Your Documents Your Trust

Glossary Of Terms

ACE: Adaptive Contrast Enhancement. Bell & Howell’s proprietary dynamic thresholding technology for image enhancement.

ADF: Automatic Document Feeder. This is the means by which a scanner feeds the paper document.

Alphanumeric: Set of characters composed of letters and numbers; may include punctuation marks or other symbols; excludes printer control characters such as Carriage Return and flow control characters such as XON and XOFF.

Annotations: The changes or additions made to a document using sticky notes, a highlighter, or other electronic tools. Document images or text can be highlighted in different colors, redacted (blacked-out or whited-out), stamped (e.g. “FAXED” or “CONFIDENTIAL”), or posted with electronic sticky notes without changing the original document.

Aperture Card: A card which holds microfilm intended to protect the film and facilitate loading by a scanner or viewer.

ASCII: American Standard Computer Information Interchange. Used to define computer text which was built on a set of 255 alphanumeric and control characters. ASCII has been a standard, nonproprietary text format since 1963.

Bar Code: A small pattern of vertical lines which is read by a laser or an optical scanner and corresponds to a record in a database. An add-on component to imaging software, this feature is designed to increase the speed with which documents can be archived.
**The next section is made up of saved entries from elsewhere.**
{"compound": "filled skutterudite PrRu4As12", "method": "r²SCAN", "L*": 74, "a* coordinate in CIELAB color space": 0.00, "b*": -1, "CIELAB chroma": 1}
{"compound": "rhombohedral TaSe", "space_group": "R-3m", "method": "r2SCAN+rVV10", "mean imaginary part of the interband dielectric function from 800 to 2500 nm": 6.8}
{"compound": "hexagonal BaLaSi4N7", "space_group": "P63mc", "method": "r²SCAN", "ΔE_hull [meV atom⁻¹]": 88, "cohesive energy [eV atom⁻¹]": 5.84, "ρ_calc [g/cm3]": 4.84}
{"compound": "orthorhombic CsIrTeO6", "space_group": "Imma", "method": "r²SCAN", "maximum integrated spin magnetization within an atomic sphere [Bohr magnetons]": 0.67, "energy of the lowest competing magnetic order relative to the lowest altermagnetic order [meV per magnetic atom]": -7.4}
{"compound": "Ti3VGa2C2", "space_group": "P3m1", "method": "r²SCAN", "elastic modulus c11 [GPa]": 307, "elastic modulus c12 [GPa]": 68.4, "elastic modulus c13 [GPa]": 93.9, "elastic modulus c33 [GPa]": 292, "elastic modulus c44 [GPa]": 124, "elastic modulus c14 [GPa]": -2.3}
{"compound": "La8SiBi3Te4", "space_group": "R-3m", "method": "r2SCAN+rVV10", "plasma energy ħω_p [eV]": 3.39, "rms Fermi velocity ⟨v_F²⟩^(1/2) [×10⁵ m/s]": 6.11, "product of resistivity and mean free path [×10⁻¹⁶ Ω m²]": 26.6, "minimum unscreened plasma frequency [eV]": 3.38, "largest principal value of ωp [eV]": 3.41, "ρλ along the most favorable axis [×10⁻¹⁶ Ω m²]": 26.6}
{"compound": "tetragonal Ag2Ga2Bi", "space_group": "I4/mmm", "method": "r²SCAN", "⟨q_Bader⟩(Ag) [e]": -0.29, "⟨q_Bader⟩(Ga) [e]": 0.20, "⟨q_Bader⟩(Bi) [e]": 0.17}
{"compound": "rhombohedral Ba2Zn3", "space_group": "R-3m", "method": "r²SCAN", "Ba 5d contribution to N(EF) in states per eV per Ba atom": 1.23, "Zn 3d contribution to N(EF) in states per eV per Zn atom": 0.005}
{"compound": "orthorhombic BaSrCdAs2", "space_group": "Cmc21", "method": "r2SCAN+rVV10", "energy separation between the two highest valence bands [eV]": 0.04}
{"compound": "monoclinic Fe2Ni2Cu", "space_group": "C2/m", "method": "r²SCAN", "⟨q_Bader⟩(Fe) [e]": 0.34, "⟨q_Bader⟩(Ni) [e]": -0.26, "⟨q_Bader⟩(Cu) [e]": -0.16}
{"compound": "Zr2RhIr3Si4", "space_group": "P-4m2", "method": "r²SCAN", "spectral reflectance R(λ) at 450 nm [%]": 49, "spectral reflectance R(λ) at 550 nm [%]": 49, "spectral reflectance R(λ) at 633 nm [%]": 46, "spectral reflectance R(λ) at 650 nm [%]": 47}
{"compound": "monoclinic C7H3AgN2O2S", "space_group": "P21/c", "method": "r2SCAN+rVV10", "per-atom electron population of the occupied N(2p) states": 3.2, "mean energy of the filled nitrogen 2p states measured from the valence band edge [eV]": -5.23, "per-atom electron population of the occupied H(1s) states": 0.7, "mean energy of the filled hydrogen 1s states measured from the valence band edge [eV]": -6.15, "per-atom electron population of the occupied S(3p) states": 3.5, "mean energy of the filled sulfur 3p states measured from the valence band edge [eV]": -4.23}
{"compound": "monoclinic BiWSbO6", "space_group": "C2", "method": "r²SCAN", "me* along b [m0]": 0.73, "me* along c [m0]": 1.8}
{"compound": "Rb2IClF6", "space_group": "P1", "method": "r2SCAN + SOC", "VB spin splitting [meV]": 11, "spin splitting of the conduction band [meV]": 200}
{"compound": "SrCu6Si2", "space_group": "P4/mmm", "method": "r²SCAN", "bare intraband plasma frequency ħω_p [eV]": 5.42, "lowest principal unscreened plasma frequency [eV]": 4.77, "lowest bulk plasmon energy [eV]": 14.25, "plasmonic quality factor −ε1/ε2 at 633 nm": 0.56, "percentage of solar radiation absorbed by an opaque slab [%]": 35, "T_lum (film thickness 10 nm) [%]": 32}
{"compound": "Ca2PbSnCl8", "space_group": "P2/m", "method": "HSE", "calculated E_gap [eV]": 4.01}
{"compound": "orthorhombic Ba3SiS5", "space_group": "Pnma", "method": "r2SCAN+rVV10", "bulk modulus [GPa]": 46}
{"compound": "rhombohedral Y2NiRu3", "space_group": "R-3m", "method": "r²SCAN", "plasma energy ħω_p [eV]": 3.45, "rms Fermi velocity ⟨v_F²⟩^(1/2) [×10⁵ m/s]": 4.08, "product of resistivity and mean free path [×10⁻¹⁶ Ω m²]": 18.8, "minimum unscreened plasma frequency [eV]": 1.54, "largest principal value of ωp [eV]": 4.08, "ρλ along the most favorable axis [×10⁻¹⁶ Ω m²]": 13.6}
{"compound": "orthorhombic CdBi2", "space_group": "Pnnm", "method": "r2SCAN+rVV10", "(ρλ)_max (worst transport axis) [×10⁻¹⁶ Ω m²]": 22.2}
{"compound": "orthorhombic BaCuAmS3", "space_group": "Cmcm", "method": "r²SCAN", "Cu local moment [Bohr magnetons]": -0.07, "Am local moment [Bohr magnetons]": 5.88}
{"compound": "monoclinic Sc5Cu2", "space_group": "C2/c", "method": "r²SCAN", "volume-specific absorption cross-section σ_abs/V of a small sphere in H₂O (400–700 nm) [μm²/μm³]": 20, "volume-specific absorption cross-section σ_abs/V of a small sphere in H₂O (700–1350 nm) [μm²/μm³]": 5.1}
{"compound": "cubic Eu3Ni4Ga4", "space_group": "I-43m", "method": "r²SCAN", "spectral reflectance R(λ) at 450 nm [%]": 44, "spectral reflectance R(λ) at 550 nm [%]": 51, "spectral reflectance R(λ) at 633 nm [%]": 47, "spectral reflectance R(λ) at 650 nm [%]": 46}
{"compound": "monoclinic TiGeO4", "space_group": "P21/c", "method": "r2SCAN shifted to the HSE06 gap", "direct optical absorption onset E_onset at 1 μm⁻¹ [eV]": 3.90, "calculated onset energy in excess of the band gap Eg [eV]": 0.67, "direct optical absorption onset E_onset at 10 μm⁻¹ [eV]": 4.55, "direct-transition absorption coefficient α(589 nm) [per μm]": 0.00, "limiting efficiency of a 0.5-micrometre-thick solar cell based on the direct absorption spectrum [%]": 0.3}
{"compound": "SrPdIn5", "space_group": "P4/mmm", "method": "r²SCAN", "optical dielectric constant (real part, 633 nm)": -20, "imaginary part of the relative permittivity at 633 nm": 20}
{"compound": "tetragonal Fr4FeSbCl12", "space_group": "P4/mmm", "method": "r2SCAN+U+rVV10", "magnitude of the Fe spin magnetic moment with spin-orbit coupling [Bohr magnetons]": 4.08}
{"compound": "SrAlGe", "space_group": "P-6m2", "method": "r²SCAN", "average Bader volume per Sr atom [Å^3]": 20.6, "average Bader volume per Al atom [Å^3]": 16.7, "average Bader volume per Ge atom [Å^3]": 39.1}
{"compound": "tetragonal LaRhIrSnP", "space_group": "P4/nmm", "system": "Mössbauer hyperfine parameters of 193Ir", "method": "r²SCAN", "Ir Mössbauer shift δ (w.r.t. Ir metal) [mm/s]": -0.78}
{"compound": "monoclinic KHIBr", "space_group": "Pm", "method": "HSE", "calculated E_gap [eV]": 4.83}
{"compound": "orthorhombic Gd3BiO4I4", "space_group": "Amm2", "method": "r2SCAN+rVV10 shifted to the HSE06 gap", "a-axis refractive index at 589 nm": 2.40, "refractive index n along [010] at λ = 589 nm": 2.40, "RI at 589 nm (along c)": 2.25}
{"compound": "orthorhombic lithium bismuthate", "space_group": "Pccn", "method": "r²SCAN", "energy separation between the two highest valence bands [eV]": 0.00}
{"compound": "hexagonal ErHSe", "space_group": "P-6m2", "method": "r²SCAN", "average Bader volume per Er atom [Å^3]": 14.2, "average Bader volume per H atom [Å^3]": 7.2, "average Bader volume per Se atom [Å^3]": 26.5}
{"compound": "monoclinic La4SbAs2Se", "space_group": "P2/m", "method": "r2SCAN+rVV10", "plasma energy ħω_p [eV]": 3.23, "rms Fermi velocity ⟨v_F²⟩^(1/2) [×10⁵ m/s]": 6.64, "product of resistivity and mean free path [×10⁻¹⁶ Ω m²]": 31.5, "minimum unscreened plasma frequency [eV]": 3.19, "largest principal value of ωp [eV]": 3.25, "ρλ along the most favorable axis [×10⁻¹⁶ Ω m²]": 31.2}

Batch Processing: The name of the technique used to input a large amount of information in a single step, as opposed to individual processes.

Bitmap/ Bitmapped: see Raster/ Rasterized

Bitonal: An image or file comprised of pixel or dot values of either black or white.

BMP: A native format of Windows for storing images called “bitmaps”

Boolean Logic: The use of the terms “AND,” “OR,” and “NOT” in conducting searches. Used to widen or narrow the scope of a search.

Briefcase: A method developed to simplify the transport of a group of documents from one computer to another.

Burn (CDs): To record or write data on a CD.

Caching (of Images): The temporary storage of image files on a hard disk for later migration to permanent storage, like an optical or CD jukebox. CD Publishing An alternative to photocopying large volumes of paper documents. This method involves coupling image and text documents with viewer software on CDs. Sometimes search software is included on the CDs to enhance search capabilities.

CD-R: Short for CD Recordable. These are CD’s which can be written (or recorded) only once. It can be copied to distribute a large amount of data. CD-Rs can be read on any CD-ROM reader whether it’s on a standalone computer or network system. This makes interchange between systems easier. CD-Rs are recognized as the preferred archival media for imaging systems in the 90’s.

CD-ROM: Compact Disc Read Only Memory. Written on a large scale and not on a standard computer CD burner (CD writer), they are an optical disk storage media popular for storing computer files as well as digitally-recorded music.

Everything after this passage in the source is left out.